Computer languages differ not so much in what they make possible, but in what they make easy.
Unix is like a toll road on which you have to stop every 50 feet to pay another nickel. But hey! You only feel 5 cents poorer each time.
I try not to confuse roles and traits in my own life. Being the Perl god is a role. Being a stubborn cuss is a trait.
Well, you can implement a Perl peek() with unpack('P', ... ). Once you have that, there's only security through obscurity.
It would be possible to optimize some forms of goto, but I haven't bothered.
I want to see people using Perl to glue things together creatively, not just technically but also socially.
We are so Post-Modern that we don't realize how Post-Modern we are anymore.

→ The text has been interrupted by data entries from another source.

Relaxed structures from a DFT study of an extra Cl atom in amorphous Ti42Si8N50

They can include metastable forms, forms that only their symmetry keeps from distorting, and reference structures, such as a clean host or a free molecule. Many lattices were held, and may come from another functional. Learned potentials proposed many of the starting structures, and made any amorphous part.

A cell of the glass after its guest was taken out (60 N, 10 Si and 50 Ti atoms), relaxed in r2SCAN:
120
Lattice="11.0318 0.0463 0.2321 0.0464 11.0283 -0.0141 0.2326 -0.0146 11.0968" pbc="T T T"
N 0.039 0.986 0.067
Ti 2.094 1.368 0.331
N 0.716 9.125 0.473
Ti 2.771 9.259 0.519
N 4.329 1.684 0.638
N 2.333 7.035 0.946
Ti 6.629 1.603 1.018
Ti 6.147 5.25 0.983
N 8.572 2.117 1.321
Si 8.687 5.963 1.299
Ti 10.677 2.676 1.513
N 9.348 7.645 1.468
N 1.692 2.944 1.606
Si 5.796 8.368 1.591
Ti 0.251 10.708 1.767
N 2.294 0.077 1.92
N 4.156 8.984 1.91
N 9.212 10.409 1.9
Ti 3.552 3.565 2.102
N 5.435 6.653 2.09
Ti 0.764 7.937 2.174
Ti 4.242 0.58 2.381
Ti 3.523 7.068 2.374
N 5.66 3.933 2.542
Si 8.705 8.882 2.495
N 6.272 0.916 2.779
N 6.961 8.81 2.85
Ti 8.731 1.013 3.04
Ti 1.702 1.714 3.108
Si 9.678 4.87 3.077
N 10.71 1.404 3.34
N 0.504 9.47 3.29
N 3.256 5.087 3.37
Ti 2.661 9.568 3.419
N 3.709 2.1 3.543
Ti 5.255 5.323 3.871
N 2.48 7.689 3.878
Ti 5.649 2.583 4.048
N 9.024 8.192 4.139
N 4.342 10.383 4.05
Si 8.173 3.512 4.226
Si 7.288 7.926 4.324
Ti 6.252 10.693 4.332
Si 10.203 6.782 4.371
Ti 1.901 5.948 4.54
Ti 0.615 10.937 4.574
N 8.167 0.197 4.657
N 6.581 6.462 4.803
Ti 2.944 3.403 4.99
N 0.887 4.232 4.983
N 1.683 1.636 5.26
Ti 3.496 0.59 5.393
N 4.993 4.006 5.491
N 2.05 9.904 5.532
Ti 10.863 2.684 5.589
N 6.862 9.059 5.576
N 5.675 1.058 5.651
N 8.835 3.363 5.865
Ti 8.827 9.869 5.906
Ti 7.636 1.547 6.083
N 10.349 0.119 6.176
Ti 6.963 4.687 6.184
Ti 2.944 8.225 6.152
N 2.257 6.349 6.428
Ti 6.274 7.361 6.638
Si 9.824 6.827 6.728
Ti 1.079 4.564 6.914
Ti 3.986 5.303 6.884
Ti 4.893 2.487 6.979
N 8.156 6.416 6.982
Ti 0.645 9.768 7.017
N 2.903 3.6 7.127
N 10.023 8.552 7.057
N 4.611 8.471 7.217
N 3.589 0.81 7.397
Ti 1.86 1.799 7.374
Ti 6.255 9.901 7.369
N 8.043 10.863 7.532
N 6.903 2.764 7.619
N 10.995 2.82 7.594
N 5.789 5.66 7.666
Ti 8.981 3.265 7.837
N 10.826 5.931 7.828
Ti 9.811 0.675 7.983
N 1.966 8.693 8.023
N 0.738 0.319 8.237
Ti 1.573 6.839 8.294
N 6.846 8.395 8.692
Ti 8.862 8.968 8.652
Ti 3.707 9.616 8.682
Ti 7.714 6.432 8.919
Ti 7.161 1.027 8.982
Ti 6.423 4.157 8.987
N 5.457 10.847 8.956
N 4.723 3.053 9.214
Ti 2.927 4.005 9.179
N 8.477 4.609 9.23
N 3.215 6.065 9.174
Ti 4.982 6.993 9.162
Ti 3.942 1.171 9.308
N 9.12 1.856 9.515
N 2.177 2.254 9.525
N 9.258 7.289 9.602
Ti 11.239 2.364 9.711
Ti 10.315 5.437 9.766
N 9.973 9.9 9.887
Ti 0.859 10.45 9.99
N 0.726 6.63 10.15
N 4.39 8.582 10.161
Ti 6.217 9.514 10.229
N 2.857 10.743 10.192
N 6.148 5.955 10.252
Ti 8.71 3.336 10.776
Si 2.202 5.92 10.765
N 7.214 0.145 10.908
Ti 10.443 8.104 10.884
Si 4.941 3.171 10.962
N 6.679 3.3 10.951
N 10.639 3.821 10.962
Ti 9.255 0.418 11.126

A cell of the glass with one added Cl atom (1 Cl, 60 N, 10 Si and 50 Ti atoms), relaxed in r2SCAN:

Relaxed structures from a DFT study of an adlayer of CH3 on Al/Co-terminated CoAl(110)

They can include metastable forms and reference structures, such as a clean host or a free molecule. Learned potentials proposed many of the starting structures, and made any amorphous part.

A slab (Al32C6Co32H18), relaxed in rev-vdW-DF2 with the first 32 atoms held:
88
Lattice="9.8332 0 0 -3.2777 9.2708 0 0 0 22.5" pbc="T T F"
Al 0 0 6
Co 2.458 0 6
Al 4.917 0 6
Co 7.375 0 6
Co -0.819 2.318 6
Al 1.639 2.318 6
Co 4.097 2.318 6
Al 6.555 2.318 6
Al -1.639 4.635 6
Co 0.819 4.635 6
Al 3.278 4.635 6
Co 5.736 4.635 6
Co -2.458 6.953 6
Al 0 6.953 6
Co 2.458 6.953 6
Al 4.917 6.953 6
Co 0.819 1.159 8.007
Al 3.278 1.159 8.007
Co 5.736 1.159 8.007
Al 8.194 1.159 8.007
Al 0 3.477 8.007
Co 2.458 3.477 8.007
Al 4.917 3.477 8.007
Co 7.375 3.477 8.007
Co -0.819 5.794 8.007
Al 1.639 5.794 8.007
Co 4.097 5.794 8.007
Al 6.555 5.794 8.007
Al -1.639 8.112 8.007
Co 0.819 8.112 8.007
Al 3.278 8.112 8.007
Co 5.736 8.112 8.007
Co 2.479 0.001 10.008
Al 4.933 0.01 10.041
Al 1.631 2.317 9.985
Co 4.097 2.317 9.987
Al 6.552 2.318 9.981
Co 9.011 2.313 9.997
Co 0.796 4.638 9.982
Al 3.25 4.635 10.022
Co 5.719 4.636 9.985
Al 8.166 4.643 10.029
Co -2.464 6.965 10.01
Co 2.465 6.956 10.004
Co 4.113 9.267 10.007
Al 0.013 0.007 10.062
Al -0.01 6.964 10.065
Al 4.905 6.957 10.063
Co 2.296 3.45 11.948
Al 3.305 1.19 12.044
Co 0.826 1.307 11.996
Co 5.746 1.315 11.97
Co 7.219 3.452 11.951
Al -0.131 3.562 12.036
Al 4.787 3.559 12.039
Co -0.926 5.789 12.042
Al 1.562 5.803 12.006
Co 3.987 5.771 12.022
Al 6.481 5.804 12.028
Co 0.857 8.203 12.049
Al 8.218 1.155 12.051
Al 3.25 8.133 12.086
Co 5.728 8.148 12.098
Al -1.632 8.153 12.073
C 6.983 2.042 13.616
C 2.067 2.066 13.624
H 1.079 1.63 13.945
H 7.046 3.127 13.912
C -0.462 5.09 13.94
C 4.443 5.074 13.928
H 5.998 1.686 14.006
H 2.067 3.12 13.994
C 1.654 8.166 13.964
C 5.81 8.209 14.136
H 2.832 1.532 14.227
H 7.751 1.524 14.227
H -0.425 4.022 14.254
H 4.505 4.01 14.254
H 2.727 8.115 14.264
H 0.441 5.536 14.391
H 5.329 5.556 14.373
H -1.338 5.495 14.474
H 3.552 5.46 14.451
H 1.198 7.293 14.458
H 6.619 7.566 14.525
H 1.283 9.072 14.465
H 6.001 9.215 14.543

O 12.288 2.065 3.471
O 4.128 10.202 3.459
O 12.288 10.179 3.475
Sc 8.159 4.121 3.638
Sc 12.339 4.15 3.606
Sc 8.157 8.122 3.633
Sc 12.337 8.095 3.606
Sc 4.136 4.094 3.712
Sc 4.135 8.152 3.713
Sc 4.155 12.246 3.779
Sc 8.139 12.246 3.768
O 10.231 12.242 3.816
Sc 12.323 12.247 3.894
Sr 10.219 6.123 5.326
Sr 6.159 6.123 5.397
Sr 14.369 6.125 5.399
Sr 10.334 2.685 5.469
Sr 10.329 9.558 5.463
Sr 14.296 10.075 5.471
Sr 6.164 10.246 5.459
Sr 6.162 14.245 5.459
Sr 14.309 14.414 5.469
O 8.182 4.319 5.612
O 12.319 4.347 5.597
O 8.182 7.922 5.606
O 12.318 7.897 5.596
O 4.126 4.202 5.685
O 4.122 8.04 5.686
O 4.548 12.248 5.698
O 7.71 12.244 5.679
Sr 10.113 12.243 6.47
O 9.157 10.285 7.539
O 9.163 14.2 7.539
O 10.145 6.164 7.671
O 6.115 6.13 7.824
O 14.384 6.13 7.833
O 14.542 9.902 7.877
O 5.884 10.161 7.881
O 5.888 14.337 7.881
O 14.536 14.612 7.875
Sr 8.075 4.101 8.049
Sr 8.083 8.13 8.04
Sr 4.116 12.237 8.038
Sr 12.858 12.243 7.987
Sr 4.144 4.106 8.099
Sr 12.505 4.129 8.068
Sr 4.143 8.144 8.098
Sr 12.488 8.116 8.066
Sr 7.671 12.25 8.166
Sc 10.198 10.275 9.329
Sc 10.201 14.227 9.331
Sc 10.217 6.129 9.606
Sc 6.15 6.127 9.817
Sc 14.327 6.127 9.835
O 10.212 8.222 9.841
Sc 14.353 10.148 9.84
Sc 14.353 14.349 9.837
O 10.212 16.284 9.826
Sc 6.088 10.168 9.867
O 10.156 12.251 9.923
Sc 6.083 14.33 9.868
O 12.245 6.128 10.022
O 12.277 10.222 9.983
O 14.395 12.249 10.011
O 12.276 14.28 9.98
O 8.204 6.126 10.064
O 16.355 6.127 10.142
O 6.142 8.145 10.14
O 8.13 10.232 10.131
O 6.045 12.25 10.112
O 8.127 14.277 10.126
O 6.139 16.356 10.133
O 14.284 8.131 10.22
O 14.284 16.37 10.218
O 16.339 10.15 10.313
O 16.337 14.35 10.315
Sr 12.169 12.251 11.439
Sr 8.264 8.217 11.539
Sr 12.159 8.222 11.521
Sr 8.25 12.254 11.543
Sr 8.262 16.287 11.539
Sr 12.159 16.28 11.517
Sr 16.35 8.126 11.709
Sr 16.326 12.249 11.655
Sr 16.347 16.374 11.708
Te 10.227 6.124 13.421

Sr in place of one Te atom (O54Sc18Sr37Te8, charge +2), loosely relaxed in r2SCAN+rVV10:
117
Lattice="12.2481 0 0 0 12.2481 0 6.1241 6.1241 13.4718" pbc="T T T"
Sr 6.124 2.06 1.881
Sr 2.06 6.124 1.879
Sr 6.123 6.123 1.857
Sr 10.188 6.124 1.882
Sr 6.124 10.188 1.881
Sr 2.123 2.122 1.988
Sr 10.125 2.12 1.991
Sr 2.125 10.124 1.987
Sr 10.122 10.125 1.99
O 12.248 6.123 3.333
O 6.123 12.249 3.339
O 4.108 2.053 3.437
O 8.139 2.052 3.437
O 12.248 2.056 3.405
O 2.052 4.109 3.436
O 6.124 4.088 3.391
O 10.196 4.108 3.436
O 4.088 6.125 3.392
O 8.159 6.125 3.388
O 2.053 8.139 3.433
O 10.196 8.14 3.442
O 6.123 8.16 3.389
O 4.109 10.197 3.437
O 8.139 10.197 3.439
O 12.248 10.189 3.404
O 2.056 12.247 3.399
O 10.19 12.246 3.407
Sc 4.104 4.106 3.747
Sc 8.144 4.105 3.744
Sc 12.249 4.097 3.733
Sc 4.104 8.144 3.746
Sc 8.142 8.144 3.745
Sc 12.25 8.148 3.734
Sc 4.096 12.249 3.731
Sc 8.149 12.249 3.734
Sc 12.248 12.246 3.691
Sr 6.124 6.123 5.411
Sr 10.21 6.12 5.392
Sr 14.287 6.125 5.393
Sr 6.125 10.206 5.393
Sr 10.216 10.222 5.398
Sr 14.283 10.211 5.401
Sr 6.126 14.292 5.392
Sr 10.218 14.28 5.397
Sr 14.284 14.278 5.397

C 3.952 3.115 22.144
C 1.336 5.069 22.056
H 2.413 5.205 22.057
H 0.884 6.074 22.108
H 1.943 0.751 22.443
H 4.467 2.167 22.376
H 2.925 2.996 22.498
H 4.299 5.211 22.648
H 9.761 4.698 22.669
H 5.73 4.192 22.793
C 4.649 4.219 22.94
H 1.056 4.546 22.982
H 4.457 4.087 24.007

A slab (C27H64Hf29N4O66), relaxed in r2SCAN+rVV10 with the first 49 atoms held:
190
Lattice="11.0452 0 0 -0.3012 10.8186 0 0 0 35" pbc="T T F"
H 3.936 6.808 6
O 4.147 7.473 6.655
H 0.503 1.544 7.021
H 2.618 3.776 7.005
O 1.034 0.885 7.479
O 1.971 3.436 7.627
H 6.892 8.544 7.691
O 1.544 9.102 7.869
O 9.528 8.735 8.066
Hf 3.057 7.979 8.209
H 4.377 10.627 8.22
O 2.018 6.307 8.3
O 4.565 9.685 8.311
O 6.901 8.257 8.61
Hf -0.088 9.996 8.559
O 10.165 4.413 8.75
Hf 2.333 1.742 8.914
O 4.261 1.958 8.916
Hf 1.026 4.792 8.981
H 6.879 6.044 8.958
O 9.872 0.572 9.287
O 6.962 5.309 9.578
O 7.571 2.533 9.751
Hf 8.725 8.243 9.782
O 1.72 0.124 9.932
Hf 5.617 9.168 10.042
O 1.548 3.061 10.13
Hf 8.717 4.309 10.109
O 3.958 7.954 10.117
Hf 5.618 2.347 10.356
O 9.403 6.454 10.389
O 10.53 9.066 10.431
O 5.564 0.263 10.567
Hf 8.797 1.012 10.78
O 7.66 9.826 10.836
O 0.983 5.385 10.872
O 5.046 4.194 10.951
O 6.887 7.56 10.973
O 9.74 2.813 11.216
Hf 6.206 5.764 11.69
O 1.466 8.172 11.661
Hf 0.733 10.249 11.7
Hf -0.152 6.857 11.828
Hf 0.517 3.438 11.92
O 7.726 4.499 11.956
O 4.279 2.079 12.061
O 6.846 1.814 12.203
Hf 3.387 7.977 12.179
O 5.192 9.052 12.168
O 9.97 0.178 12.261
O 1.013 1.491 12.354
O 4.2 6.158 12.381
O 10.272 5.048 12.573
O 2.806 10.197 12.606
Hf 5.144 0.31 12.683
Hf 7.374 8.689 12.743
Hf 4.046 3.956 12.813
O 9.421 8.118 12.774
O 2.055 4.091 13.127
O 6.826 6.859 13.459
O 6.666 10.442 13.505
Hf 7.427 3.184 13.584
O 5.794 4.336 13.616
O 0.456 9.923 13.718
O 0.384 6.865 13.92
Hf 10.761 1.087 13.979
O -0.051 3.172 14.152
O 8.854 1.803 14.305
O 2.992 8.126 14.287
Hf 10.248 5.159 14.548
O 3.796 2.768 14.591
O 4.434 0.163 14.668
Hf 10.145 8.609 14.712
Hf 2.252 10.092 14.722
O 8.282 4.781 14.751
O 7.949 8.723 14.827
H 5.062 6.324 14.909
Hf 1.885 3.344 15.041
Hf 7.901 0.167 15.145

81
Lattice="0 0 -10.3109 0 10.754 0 10.0013 5.377 0" pbc="T T T"
Lu 1.977 6.904 -9.556
Lu 9.984 6.892 -9.569
Lu 7.998 12.266 -9.571
Lu 6.002 6.897 -9.548
Lu 3.988 12.24 -9.545
O 7.996 7.608 -9.366
O 1.989 2.213 -9.32
O 3.997 7.61 -9.308
O 5.995 12.958 -9.321
O 9.989 12.983 -9.339
O 3.933 10.181 -9.059
O 1.926 4.83 -9.026
O 5.999 4.827 -9.025
O 7.969 10.201 -9.041
O 9.928 15.584 -9.04
O 0.006 2.944 -7.709
O 4.011 2.953 -7.715
Ti 1.887 3.523 -7.696
Ti 5.889 3.52 -7.696
O 1.999 8.324 -7.719
O 6.042 8.308 -7.721
Ti 3.866 8.902 -7.721
Ti 7.913 8.891 -7.714
O 7.997 13.699 -7.715
Ti 9.859 14.278 -7.714
O 1.953 4.859 -6.388
O 5.928 4.862 -6.393
O 7.964 10.238 -6.417
O 3.948 10.268 -6.444
O 9.911 15.624 -6.419
O 1.997 2.283 -6.052
O 3.994 7.648 -6.075
O 8.006 7.637 -6.057
O 5.986 13.03 -6.056
O 9.976 13.014 -6.083
Lu 1.979 6.934 -5.875
Lu 5.993 6.93 -5.877
Lu 7.977 12.307 -5.854
Lu 0.004 1.553 -5.843
Lu 3.987 12.323 -5.842
Lu 3.989 9.267 -4.476
Lu 8.056 9.259 -4.463
Lu 9.936 14.636 -4.459
Lu 2.016 3.899 -4.408
Lu 5.986 3.885 -4.416
O 1.947 8.583 -4.265
O 0.029 3.162 -4.17
O 4.002 3.167 -4.153
O 6.025 8.57 -4.191
O 7.965 13.903 -4.189
O 0.046 0.555 -3.882
O 2.02 5.992 -3.878
O 6.061 5.975 -3.884
O 4.032 11.312 -3.889
O 8.04 11.311 -3.882
Ti 1.948 7.406 -2.671
Ti 6.203 7.362 -2.658
O 3.883 8.022 -2.654
Ti 0.162 1.85 -2.556
O 8.002 7.824 -2.587
O 0.002 7.872 -2.588
Ti 7.997 12.615 -2.561
O 2.011 2.405 -2.546
Ti 4.081 12.58 -2.54
O 6.008 13.162 -2.547
Au 4.019 5.798 -1.393
O 1.968 5.865 -1.292
O 6.066 5.856 -1.284
O 8.01 11.285 -1.253
O 0.074 0.53 -1.243
O 8.006 2.36 8.01
O 1.127 6.204 8.212
O 5.185 3.601 8.392
Ga 2.981 5.848 8.351
O 8.198 7.532 8.512
O 4.56 0.752 8.617
Zn 3.54 2.574 8.651
Zn 0.019 4.619 8.692
O 8.434 10.231 8.702
O 1.871 1.547 8.898
O 5.393 8.851 9.057
O 7.196 5.33 9.211
In 3.522 9.87 9.226
Ga 0.664 7.898 9.321
O 10.062 1.637 9.741
Ga 8.563 2.752 9.717
O 2.583 7.961 9.699
Ga 5.799 4.281 10.038
O 3.811 5.583 10.022
Ga 8.748 6.238 10.003
O 0.548 9.709 10.04
Zn 9.877 10.708 9.976
In 7.174 8.954 10.089
Ga 0.775 2.124 10.232
O 9.478 4.385 10.227
O 10.394 7.057 10.325
O 4.064 3.006 10.526
O 6.902 2.66 10.57
O 1.126 3.946 10.608
In 5.177 1.269 10.717
O 3.514 10.823 11.141
Ga 3.535 7.169 11.155
Ga 2.905 4.31 11.282
O 6.128 10.476 11.283
O 7.882 7.214 11.363
O 8.742 9.797 11.358
O 1.008 1.302 11.811
O 5.181 7.776 11.836
In 1.504 10.288 11.813
Zn 10.585 4.316 11.878
O 5.915 4.747 11.862
O 2.721 5.956 12.35
O 2.705 8.624 12.441
Cl 9.044 1.715 12.452
In 9.341 8.28 12.638
In 4.543 9.608 12.614
Zn 7.052 3.337 12.653
In 7.479 10.996 12.728
In 6.527 6.424 12.83
O 2.996 3.448 12.926
O 5.87 1.781 13.006
Cl 10.662 6.224 13.22
Zn 1.613 7.37 13.397
O 0.227 9.16 13.352
In 1.444 2.206 13.642
O 10.707 3.433 13.675
O 8.214 4.296 13.868
O 1.767 0.136 14.007
O 8.065 7.198 14.088
O 8.49 9.886 14.077
O 5.565 10.561 14.126
In 3.277 5.006 14.286
Si 5.424 1.156 14.464
O 5.116 6.217 14.47
Si 9.457 3.73 14.745
Si 0.774 10.052 14.655
O 3.961 1.573 14.996
O 2.163 6.591 15.162
O 2.05 3.366 15.319
O 10.564 10.752 15.441
O 6.469 1.671 15.573
O 8.983 2.397 15.591
Si 9.094 10.09 15.567
Si 8.049 7.473 15.702
O 4.012 8.338 15.674
O 1.5 9.051 15.67
Si 5.174 7.216 15.784
O 10.106 4.688 15.916
Si 3.271 2.611 16.041
O 6.544 8.015 15.958
Si 2.506 7.885 16.108
O 9.172 8.57 16.111
O 4.347 3.849 16.223
Si 7.853 1.591 16.422
O 8.227 0.027 16.519
O 8.278 6.246 16.704
O 4.862 6.27 17.049
O 2.773 1.841 17.326
Si 9.521 5.366 17.272
Si 4.911 4.729 17.494
O 2.426 7.667 17.677
O 6.396 4.311 17.847
O 7.635 2.066 17.945
O 10.547 6.254 18.164
O 8.953 4.274 18.311
O 0.574 0.733 18.373
Si 7.57 3.527 18.636
Si 1.875 1.701 18.654
O 3.902 4.478 18.71
O 1.347 3.124 19.2
Si 2.586 7.851 19.276
O 9.846 9.705 19.322
Si 10.8 0.003 19.61
O 2.898 0.996 19.69
O 3.075 9.333 19.675
Si 10.859 6.516 19.755
O 3.679 6.835 19.856
O 1.155 7.465 19.896
Si 3.864 5.268 20.14
O 7.289 3.519 20.215
O 9.871 1.084 20.401
O 0.12 5.08 20.484
O 9.689 7.37 20.505
Si 2.589 10.633 20.509
Si 1.239 3.91 20.619
O 0.987 10.539 20.623
Si 9.277 8.928 20.675
O 5.286 5.142 20.838
O 2.657 4.616 20.976
O 7.686 9.002 21.033
Si 6.498 4.271 21.419
O 0.977 2.784 21.757
Si 9.38 0.542 21.859
O 9.832 9.934 21.89
O 7.762 0.492 21.981
O 3.232 10.787 21.959
O 7.427 5.298 22.22
O 5.842 3.113 22.328
O 5.612 9.872 22.341
Si 7.208 9.971 22.274
O 10.048 1.48 22.991
Si 4.381 10.624 23.058
Si 0.479 2.228 23.183
O 9.685 4.958 23.388
O 8.81 7.344 23.356
Si 8.293 5.797 23.486
O 4.928 1.021 23.656
Si 5.318 2.578 23.728
O 7.807 9.656 23.76
O 1.399 1.185 24.049
O 0.532 3.459 24.223
O 3.959 3.34 24.252
O 0.986 5.991 24.318
O 3.767 9.794 24.293
Si 8.869 8.597 24.382
Si 10.826 4.872 24.494
O 6.48 2.85 24.834
O 7.568 5.554 24.884
O 3.284 7.258 24.899
O 10.297 9.132 24.851
Si 4.008 8.631 25.371
Si 2.074 6.338 25.459
O 5.611 8.392 25.454
Si 1.209 1.253 25.666
Si 3.469 3.5 25.775
O 8.189 8.078 25.803
O 2.731 4.914 26.011
O 10.248 4.902 26.037
O 10.798 1.835 26.209
O 2.394 2.321 26.297
O 1.519 10.796 26.3
Si 6.373 2.918 26.444
Si 6.762 8.24 26.545
O 1.312 7.146 26.642

A periodic cell (Cl2Ga20In20O149Si35Zn20), relaxed in r2SCAN:
246
Lattice="11 0 0 0 11 0 0 0 26.7144" pbc="T T T"
In 10.968 9.112 0.025
O 3.457 9.152 0.022
In 8.378 5.883 0.074
Zn 9.008 1.253 0.241
O 6.983 1.537 0.189
Zn 10.72 3.6 0.624
O 7.213 4.051 0.556
O 6.62 6.98 0.674
O 6.784 9.559 0.857
Zn 5.881 0.24 0.958
O 9.727 10.626 0.975
Ga 2.529 10.585 1.066
Zn 2.646 7.649 1.185
O 9.699 7.891 1.237
O 4.209 0.108 1.75
O 3.917 6.329 1.657
O 9.534 2.492 1.793
Zn 2.355 2.62 1.752
O 1.448 9.232 1.783
O 1.014 4.14 2.018
O 1.612 0.913 2.12
O 9.064 5.43 2.064
In 8.475 9.334 2.239
Zn 10.697 6.668 2.306
Zn 10.556 0.805 2.442
In 7.899 3.543 2.585
In 5.689 6.747 2.552
O 3.56 3.421 2.943
O 1.459 6.918 2.953
In 2.825 5.329 3.171
O 6.614 2.111 3.357
O 7.433 7.756 3.389
Ga 4.565 10.38 3.445
O 8.962 10.911 3.543
O 6.746 5.174 3.633
Ga 1.661 8.691 3.618
O 3.571 8.852 3.654
O 6.371 10.319 3.712
In 0.061 3.699 3.819
Ga 8.453 6.103 3.798
Zn 4.839 2.512 4.033
Zn 1.93 0.897 4.208
O 0.194 1.727 4.232
O 10.008 6.921 4.34
Ga 7.383 0.774 4.404
O 9.145 4.197 4.399
O 4.461 6.369 4.378
O 3.854 0.741 4.46
O 0.922 10.123 4.587
O 1.574 4.726 5.029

I'm sorry, but you just made me lose my sense of humor, which is deeply regrettable.
Just don't create a file called.
Historically speaking, the presence of wheels in Unix has never precluded their reinvention.
Over the long term, symbiosis is more useful than parasitism. More fun, too. Ask any mitochondria.
I've decided I don't want to be a manager. Every time you try to be responsive to your employees, they say you're being reactive and not proactive. And when you try to be proactive, they accuse you of being capricious and arbitrary. So I don't wanna be a manager ...
When's the last time you used duct tape on a duct?
Portability should be the default.
(To someone at New York University) If you consistently take an antagonistic approach, however, people are going to start thinking you're from New York.